A person sitting in an open car moving at constant velocity throws a ball vertically upwards in air. If effect of air resistance is neglected, the ball will fall
(A) Exactly in the hands of the person
(B) Outside the car
(C) In the car behind the person
(D) In the car ahead of the person

Answer 1

Hint: We will find the distance travelled by the car and the ball in time t using the equation of motion, \[{\text{s = ut + }}\dfrac{{\text{1}}}{{\text{2}}}{\text{a}}{{\text{t}}^{\text{2}}}\] . Then, we will compare both the distances and accordingly we will select the correct option.

Complete step by step answer
Let the velocity of the ball be, v and the velocity of the car be u.
Here the velocity of the car will also be the horizontal velocity of the ball.
Now, let’s calculate the distance travelled by the car in time, t. For this, we will use the second equation of motion.
$s = ut + \dfrac{1}{2}a{t^2}$
Since the car is moving with a constant velocity, acceleration will be zero.
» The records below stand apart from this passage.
Simulation summary

Calculations on CsMo4O4(P3O10)(P2O7)2 (P-1, #2) with r2SCAN+U yield a VB1–VB2 splitting in the spin channel of the VBM of 0.05 eV.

Calculated properties

Crystal & Space group & System & Theory & Remark & Result \\
\hline
Ta$_{3}$Ni & Pm-3n & - & OFR2 & - & density of states N(E) averaged over approximately E$_{F}$ ± 0.2 eV 0.949 states/eV per atom \\
AgMnS2 & P63/mmc & on the lattice of AgNiS2 & PBEsol+SOC & doubtful & density of states N(E) averaged over approximately E$_{F}$ ± 0.2 eV 0.390 states/eV per atom \\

Therefore, the distance travelled by the car in time t.
$s = ut + \dfrac{1}{2} \times 0 \times {t^2}$
$ \Rightarrow s = ut$
Similarly, considering that the horizontal velocity of the ball is u. the distance travelled by the ball in time, t will also be s = ut.
This means that the ball will cover the same distance as that of the car in time, t. Hence, the ball will land in the hands of the person who threw the ball.
So, option (A) is the correct answer.

Note It is clearly mentioned in the question that the car is moving with a constant velocity which means that no pseudo force will act on the ball when it is thrown upwards in the air. It is possible that one may get confused and try to solve this kind of question by taking into consideration pseudo force.